**Given passage:**
Based on the fact that the thrust produced from a prop is maximum at low speeds, AFAIK the speed Vx is set at the lowest possible 'safe speed' to take advantage of this maximum excess.

So I was wondering how the speed for Vx is actually set in the flight manual?

Is it simply determined through flight testing?

Is there any requirement that it maintain a certain buffer above the power on/off stall speed?

Would it be true to say that the best AoC could be achieved right on the stall speed or would the maximum excess more likely be found at a speed just a bit below minimum drag (where drag has increased only slightly but the thrust has increased further at the lower airspeed)?

Cheers :ok:

As the angle of climb is increased the component of weight opposing the direction of flight increases. As a result thrust must be increased.

This is quite simple but clearly shows that there is a direct relationship between thrust and the angle of climb.

The more thrust you have in reserve (excess thrust), the steeper you can make the angle.

--------

Great explanations Keith. I've got a question(s) you might be able to answer re: the actual speed for Vx -

Based on the fact that the thrust produced from a prop is maximum at low speeds, AFAIK the speed Vx is set at the lowest possible 'safe speed' to take advantage of this maximum excess.

So I was wondering how the speed for Vx is actually set in the flight manual?

Is it simply determined through flight testing?

Is there any requirement that it maintain a certain buffer above the power on/off stall speed?

Would it be true to say that the best AoC could be achieved right on the stall speed or would the maximum excess more likely be found at a speed just a bit below minimum drag (where drag has increased only slightly but the thrust has increased further at the lower airspeed)?

Cheers :ok:

Keith.Williams.

2nd Nov 2004, 19:57

ROB

I have never been involved in the testing of prototype aircraft nor in the writing of flight manuals, so I cannot say with any certainty how it is done. But almost everything in aerodynamics is a matter of making a prediction then proving (or disproving) it by test flying.

In the manuals that I have examined these speeds have been stated as single valuse, or in tables to allow for things like varying altitude and temperature.

Best angle of climb at the stall is unlikely to be the best achievable overall. You are correct in saying that both thrust and drag are increasing as we decelerate close to the stall. But if you look at a typical pair of curves, the thrust curve is comparatively shallow in that area, while the drag is curve is very steep.

I have never been involved in the testing of prototype aircraft nor in the writing of flight manuals, so I cannot say with any certainty how it is done. But almost everything in aerodynamics is a matter of making a prediction then proving (or disproving) it by test flying.

In the manuals that I have examined these speeds have been stated as single valuse, or in tables to allow for things like varying altitude and temperature.

Best angle of climb at the stall is unlikely to be the best achievable overall. You are correct in saying that both thrust and drag are increasing as we decelerate close to the stall. But if you look at a typical pair of curves, the thrust curve is comparatively shallow in that area, while the drag is curve is very steep.

ROB-x38

2nd Nov 2004, 22:09

OK thanks Keith.

**What you will do:** According to the forum thread on climb angle and the speed Vx, what increases as the angle of climb is increased, so that thrust must be increased as a result?

**Data shown:**
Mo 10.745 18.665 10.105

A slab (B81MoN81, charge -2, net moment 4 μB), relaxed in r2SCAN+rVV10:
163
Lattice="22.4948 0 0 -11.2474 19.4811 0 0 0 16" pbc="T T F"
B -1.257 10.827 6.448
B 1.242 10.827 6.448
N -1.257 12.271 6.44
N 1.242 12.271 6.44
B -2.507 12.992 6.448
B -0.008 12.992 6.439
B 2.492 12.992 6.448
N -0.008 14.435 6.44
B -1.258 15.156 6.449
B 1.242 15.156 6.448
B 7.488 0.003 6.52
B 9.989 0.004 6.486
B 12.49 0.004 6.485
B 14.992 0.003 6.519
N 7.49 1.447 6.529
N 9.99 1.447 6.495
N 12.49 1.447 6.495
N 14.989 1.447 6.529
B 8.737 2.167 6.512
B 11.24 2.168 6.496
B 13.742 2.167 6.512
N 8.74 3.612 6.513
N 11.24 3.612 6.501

==

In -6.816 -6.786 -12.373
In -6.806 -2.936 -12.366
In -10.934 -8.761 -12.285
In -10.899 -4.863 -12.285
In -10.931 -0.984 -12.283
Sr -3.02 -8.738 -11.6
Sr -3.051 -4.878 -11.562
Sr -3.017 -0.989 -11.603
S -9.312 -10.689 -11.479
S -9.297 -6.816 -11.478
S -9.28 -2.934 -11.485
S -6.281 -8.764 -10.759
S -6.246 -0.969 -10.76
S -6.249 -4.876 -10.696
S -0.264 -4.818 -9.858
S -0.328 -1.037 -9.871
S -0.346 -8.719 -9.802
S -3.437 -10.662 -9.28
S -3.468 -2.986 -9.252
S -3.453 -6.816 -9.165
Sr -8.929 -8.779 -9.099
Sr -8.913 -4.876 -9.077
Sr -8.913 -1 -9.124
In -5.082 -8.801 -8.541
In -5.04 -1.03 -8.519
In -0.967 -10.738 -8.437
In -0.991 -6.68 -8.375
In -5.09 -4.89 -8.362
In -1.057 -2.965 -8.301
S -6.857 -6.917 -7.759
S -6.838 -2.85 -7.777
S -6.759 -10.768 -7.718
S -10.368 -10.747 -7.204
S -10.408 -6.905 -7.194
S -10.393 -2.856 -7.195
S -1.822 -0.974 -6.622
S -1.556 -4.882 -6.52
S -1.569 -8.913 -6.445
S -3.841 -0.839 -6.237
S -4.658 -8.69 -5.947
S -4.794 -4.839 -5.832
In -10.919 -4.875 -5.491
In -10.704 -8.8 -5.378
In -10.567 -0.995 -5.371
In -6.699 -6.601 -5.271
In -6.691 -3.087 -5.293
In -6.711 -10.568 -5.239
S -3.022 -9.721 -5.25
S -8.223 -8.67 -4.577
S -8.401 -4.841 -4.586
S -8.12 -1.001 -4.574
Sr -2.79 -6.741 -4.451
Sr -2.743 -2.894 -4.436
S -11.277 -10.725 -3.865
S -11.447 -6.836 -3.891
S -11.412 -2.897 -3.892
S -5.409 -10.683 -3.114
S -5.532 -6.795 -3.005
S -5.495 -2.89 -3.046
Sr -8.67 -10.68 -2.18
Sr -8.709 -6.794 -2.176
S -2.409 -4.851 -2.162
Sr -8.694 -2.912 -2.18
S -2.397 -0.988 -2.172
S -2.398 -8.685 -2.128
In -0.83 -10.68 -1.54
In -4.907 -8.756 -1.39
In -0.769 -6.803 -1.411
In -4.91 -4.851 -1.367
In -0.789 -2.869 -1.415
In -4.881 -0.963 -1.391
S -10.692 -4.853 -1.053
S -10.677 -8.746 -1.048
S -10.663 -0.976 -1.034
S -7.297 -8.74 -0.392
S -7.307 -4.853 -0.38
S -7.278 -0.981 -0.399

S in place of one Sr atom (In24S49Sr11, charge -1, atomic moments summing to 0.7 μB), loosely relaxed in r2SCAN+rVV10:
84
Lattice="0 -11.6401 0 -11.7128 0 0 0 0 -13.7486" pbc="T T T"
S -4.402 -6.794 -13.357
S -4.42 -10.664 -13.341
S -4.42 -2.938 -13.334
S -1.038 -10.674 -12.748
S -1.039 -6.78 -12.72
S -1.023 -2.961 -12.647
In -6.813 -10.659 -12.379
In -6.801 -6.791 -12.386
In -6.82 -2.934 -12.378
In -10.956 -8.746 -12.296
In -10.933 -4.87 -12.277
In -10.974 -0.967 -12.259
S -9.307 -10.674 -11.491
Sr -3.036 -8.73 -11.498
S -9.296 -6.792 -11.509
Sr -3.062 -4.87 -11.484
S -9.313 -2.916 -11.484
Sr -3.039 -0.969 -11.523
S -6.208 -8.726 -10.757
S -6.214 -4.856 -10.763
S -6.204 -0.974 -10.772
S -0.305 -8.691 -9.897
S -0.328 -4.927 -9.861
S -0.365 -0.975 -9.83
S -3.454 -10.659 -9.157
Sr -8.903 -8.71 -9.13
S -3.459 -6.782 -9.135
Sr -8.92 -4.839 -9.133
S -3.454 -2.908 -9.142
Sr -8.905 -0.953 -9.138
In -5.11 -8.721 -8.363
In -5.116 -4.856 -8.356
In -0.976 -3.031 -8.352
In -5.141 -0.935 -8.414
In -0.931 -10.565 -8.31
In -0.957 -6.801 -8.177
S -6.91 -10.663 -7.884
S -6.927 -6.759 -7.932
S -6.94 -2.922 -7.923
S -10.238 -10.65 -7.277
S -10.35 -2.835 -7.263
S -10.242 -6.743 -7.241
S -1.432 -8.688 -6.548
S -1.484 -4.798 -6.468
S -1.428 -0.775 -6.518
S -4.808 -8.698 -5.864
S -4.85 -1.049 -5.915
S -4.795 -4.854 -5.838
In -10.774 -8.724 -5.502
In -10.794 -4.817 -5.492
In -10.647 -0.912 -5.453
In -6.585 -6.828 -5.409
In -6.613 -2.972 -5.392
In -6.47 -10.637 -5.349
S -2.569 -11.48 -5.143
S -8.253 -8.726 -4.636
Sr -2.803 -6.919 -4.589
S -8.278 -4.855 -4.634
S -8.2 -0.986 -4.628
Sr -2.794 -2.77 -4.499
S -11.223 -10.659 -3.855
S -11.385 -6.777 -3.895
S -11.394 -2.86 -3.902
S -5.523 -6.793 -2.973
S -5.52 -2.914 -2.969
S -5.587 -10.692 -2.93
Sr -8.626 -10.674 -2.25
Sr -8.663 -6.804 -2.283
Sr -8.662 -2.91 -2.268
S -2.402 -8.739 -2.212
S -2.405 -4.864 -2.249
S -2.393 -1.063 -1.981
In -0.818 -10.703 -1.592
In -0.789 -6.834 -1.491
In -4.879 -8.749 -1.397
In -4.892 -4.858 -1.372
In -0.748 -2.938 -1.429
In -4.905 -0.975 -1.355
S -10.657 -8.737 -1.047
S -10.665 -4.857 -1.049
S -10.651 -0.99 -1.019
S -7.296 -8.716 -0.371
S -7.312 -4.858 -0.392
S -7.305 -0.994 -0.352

**Exercise response:** The component of weight opposing the direction of flight.